It has led to accusations of “ sportswashing," an attempt to use sports investments to gloss over human rights abuses, such as the 2018 killing of Washington Post journalist Jamal Khashoggi, which the CIA says occurred on the orders of bin Salman.

LIV Golf was trying to get all the top players in the world ranking. A majority of them turned down bonuses estimated at $100 million or more to stay loyal to the PGA Tour.

Rory McIlroy accused LIV defectors of “taking the easy way out” and Tiger Woods said they “turned their backs” on the very tour that made them famous. It also caused a great divide in golf, because LIV players were not allowed to play on the PGA Tour. Now they are angry over the notion LIV players might return without consequences.

The PGA Tour looks nothing like it did when LIV Golf started. PGA Tour Commissioner Jay Monahan says he couldn't match Saudi money, but it wasn't because of a lack of effort. This year the PGA Tour had 13 “elevated events” with $20 million purses. For 2024, it has returned its schedule to start in January and end in August. There will be about 15 tournaments with $20 million purses — nearly twice as much as they were — for the top 50 in the season points race on the PGA Tour.

Monahan refused to meet with the Saudi Golf group for two years. But a few months ago, PGA Tour board member Jimmy Dunne arranged a meeting. Monahan, European tour CEO Keith Pelley and Al-Rumayyan began working out an agreement. Monahan realized LIV Golf had a deep well of funds and wasn't going anywhere. He says golf was too divided and had too much tension and it was best for everyone to come together.

The PGA Tour policy board will add Al-Rumayyan, and then it will either add another player or remove one of the spots that belong to the corporate world. The new commercial company — it still doesn't have a name — will have Al-Rumayyan as the chairman and Monahan as the CEO. The PGA Tour will have a majority stake in the new company. However, PIF at first will be the exclusive investor alongside the PGA Tour, LIV Golf and the DP World Tour. Going forward, PIF will have the exclusive right to further invest.

The PGA Tour will keep tax-exempt status as a 501-c-6 organization that is charity driven. As far as fans are concerned, it will still be the same logo and the same tour. Ditto for the European tour, whose commercial name is DP World Tour.
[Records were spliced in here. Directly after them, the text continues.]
Si4O5N2/Si(001) stack & - & O atom (bonded to 2 Si at 1.64 Å with an angle of 154°; 2.6 Å from the defect's centre; 3.5 Å into the amorphous Si4O5N2 from the interface) at an O vacancy (charge 0; 4.8 Å into the amorphous Si4O5N2 from the interface) in a stack & PBEsol ΔSCF on HSE06 geometries & atoms' shifts narrowly missed their lab check; one small model of the interface & EB − ⟨EB⟩ for O 1s (average taken inside the amorphous Si4O5N2 without the defect) -0.25 eV; initial-state part of ΔEB(O 1s) w.r.t. the mean EB of interior sites in amorphous Si4O5N2 with the defect absent 0.04 eV; final-state contribution to the O 1s core-level shift relative to the mean line inside defect-free amorphous Si4O5N2 -0.29 eV \\
amorphous SiO2 on amorphous InGaZnO4 & - & O atom (bonded to 1 Si at 1.62 Å and 1 In at 2.09 Å with an angle of 125°; 0.8 Å into the amorphous InGaZnO4 from the interface) in a stack & r2SCAN ΔSCF on HSE06 geometries & atoms' shifts narrowly missed their lab check; one small model of the interface & O 1s binding energy shift relative to the average inside the amorphous InGaZnO4 0.42 eV \\
amorphous Ga-Zn mixed oxide with a molar Ga-to-Zn ratio of 1:2 & - & O atom (neighbours Ga at 1.86 Å (which has 4 O), Zn at 2.01 Å (3 O), Zn at 2.05 Å (4 O), Zn at 2.15 Å (4 O); 2.57 Å from the defect) at an O vacancy holding one H (charge -1; as H on metal; the missing O was bonded to 1 Ga and 3 Zn; nearest metals Zn at 1.5 Å, Zn at 1.6 Å, Zn at 1.8 Å, Zn at 2.0 Å and Zn at 3.3 Å) & LAK ΔSCF on r2SCAN geometries & not checked against measurements; a learned potential made the glass; metals trap two of the electrons, and in HSE06 such forms are almost never as stable as charge +1; without the cell's charged background, about 0.2 eV higher per unit of positive charge & O 1s core-level shift (CLS) from the mean O binding energy in the pristine film 0.14 eV \\
silicon (100) surface (2×1) whose dimers each carry one hydrogen atom and one OH group, with all the groups on the same side of the row & - & O atom (in ClMoO2; bonded to Mo; one of 2 alike) of the adsorbed product of the step O-H* + MoO2Cl2 → O-MoO2Cl* + HCl, surface coverage 0.85 nm⁻² & HSE06 ΔSCF on r2SCAN+rVV10 geometries & not checked against measurements; the product may have lower forms; less sure, as electrons probably drifted into a level that the hole pulls down & O 1s CLS vs. Mo-bonded O in gas-phase MoO2Cl2 -2.99 eV \\
bixbyite In2O3 & - & Mg substituting for In adjacent to F substituting for O, charge 0, on the In site with 6 O at 2.18 Å, atom: O with 1 Mg at 2.06 Å and 3 In at 2.11 to 2.21 Å, 2.1 Å from the defect & r2SCAN ΔSCF & such values missed their lab check & EB(O 1s) − EB(O 1s, perfect crystal) -0.34 eV; initial-state O 1s binding-energy shift with respect to the pristine crystal -0.49 eV; screening contribution to the O 1s binding-energy shift with respect to the pristine crystal 0.15 eV \\
rutile SnO2 & No. 136 & Ca substituting for Sn, charge -2, atom: O with 2 Sn at 1.97 to 1.99 Å and 1 Ca at 2.25 Å, 2.2 Å from the defect & r2SCAN ΔSCF & such values missed their lab check & EB(O 1s) − EB(O 1s, perfect crystal) -1.62 eV; initial-state O 1s binding-energy shift with respect to the pristine crystal -1.79 eV; screening contribution to the O 1s binding-energy shift with respect to the pristine crystal 0.17 eV \\
bare (001) surface of C54-TiSi2 & - & O atom (bonded to H and C, and to Ti of the surface) of intact adsorbed acetic acid, surface coverage 0.64 nm⁻² & PBEsol ΔSCF on r2SCAN+rVV10 geometries & not checked against measurements; the thin slab distorts; the surface is metastable, as it has a lower form & O 1s CLS with the bare substrate's work function added, vs. gaseous AcOH (O site bonded to H and C) -2.42 eV \\
monoclinic HfO2(001) between TaN(001) electrodes & - & O atom (bonded to 3 Hf at 1.96 to 2.22 Å; 3.6 Å into the monoclinic HfO2(001) from the electrode's outer plane) in a stack & LAK ΔSCF on r2SCAN geometries & atoms' shifts narrowly missed their lab check; one small model of the interface; the stack has a lower, rebuilt form; the shift's zero is unsure by a few tenths of an eV & O 1s binding energy shift relative to the average in monoclinic HfO2(001) at 3 to 5.5 Å from the metal 0.33 eV \\
amorphous indium gallium zinc oxide with an atomic ratio of In:Ga:Zn = 2:1:2 & - & O atom (neighbours Zn at 1.99 Å (which has 3 O), Zn at 2.00 Å (4 O), Zn at 2.01 Å (5 O), In at 2.27 Å (5 O); 2.97 Å from the defect) at an O vacancy holding one H (charge -1; as H on metal; the missing O was bonded to 1 In, 1 Ga and 1 Zn; nearest metals Ga at 1.9 Å, Zn at 1.9 Å, In at 2.2 Å, In at 3.5 Å and Ga at 3.5 Å) & HSE06 ΔSCF on r2SCAN geometries & not checked against measurements; a learned potential made the glass; it may ionize in a larger cell; metals trap two of the electrons, and in HSE06 such forms are almost never as stable as charge +1; without the cell's charged background, about 0.2 eV higher per unit of positive charge & O 1s core-level shift (CLS) from the mean O binding energy in the pristine film -0.16 eV \\
a-HfO2 and a-SiO2 between two TiN(001) electrodes (+1.7 O/nm²) & - & O atom (bonded to 2 Hf at 1.91 to 1.97 Å with an angle of 135°; 4.7 Å into the amorphous HfO2 from the electrode's outer plane) in a stack & LAK ΔSCF on r2SCAN geometries & atoms' shifts narrowly missed their lab check; one small model of the interface; the shift's zero is unsure by a few tenths of an eV & core-level shift (CLS) of O 1s from its mean binding energy in amorphous HfO2 between 3 and 5.5 Å from the metal -0.41 eV \\
nitrided GeO2 on Ge(001) & - & O atom (bonded to 2 Ge at 1.75 to 1.76 Å with an angle of 131°; 5.4 Å into the amorphous GeO2 from the interface) in a stack & HSE06 ΔSCF & atoms' shifts narrowly missed their lab check; one small model of the interface & O 1s binding energy shift relative to the average inside the amorphous GeO2 0.24 eV \\
amorphous indium gallium zinc oxide with an atomic ratio of In:Ga:Zn = 2:2:1 & - & O atom (of a hydroxyl; neighbours In at 2.17 Å (which has 6 O), In at 2.24 Å (6 O), In at 2.28 Å (6 O); H at 0.988 Å; 0.99 Å from the defect) at interstitial H (charge +1; as a hydroxyl; nearest metals In at 2.3 Å, Ga at 2.6 Å, In at 2.6 Å, In at 2.7 Å and Ga at 2.9 Å) & r2SCAN ΔSCF & a learned potential made the glass; without the cell's charged background, about 0.2 eV higher per unit of positive charge & O 1s core-level shift (CLS) from the mean O binding energy in the pristine film 1.21 eV \\
monoclinic ZrO2 & No. 14 & As substituting for Zr, charge -1, atom: O with 3 Zr at 2.09 to 2.15 Å and 1 As at 2.64 Å, 2.6 Å from the defect & PBEsol ΔSCF on r2SCAN geometries & such values missed their lab check & O 1s binding energy shift with respect to the corresponding site in the pristine bulk -0.72 eV; O 1s core-level shift with respect to the site-averaged pristine bulk value -0.50 eV \\
amorphous indium gallium zinc oxide with an atomic ratio of In:Ga:Zn = 3:1:2 & - & O atom (neighbours Zn at 1.95 Å (which has 4 O), Zn at 2.07 Å (4 O), In at 2.18 Å (5 O), In at 2.22 Å (5 O)), non-defective cell, melt-quench realization 6 & HSE06 ΔSCF on r2SCAN geometries & not checked against measurements; a learned potential made the glass & O 1s core-level shift (CLS) from the mean O binding energy in the pristine film 0.25 eV \\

LIV Golf will finish its second season this year as scheduled. After that is anyone’s guess. Monahan says officials will conduct a thorough evaluation of how to integrate team golf into the PGA Tour. LIV Golf was trying to turn its 12 teams into franchises. No one had sponsored a team.

It is unlikely that if LIV Golf still exists, players can play both sides. That's what led to this in the first place. Curiously missing from all the announcements was Norman's name. Al-Rumayyan said on CNBC that he told Norman about the merging tours only a few minutes before the announcement.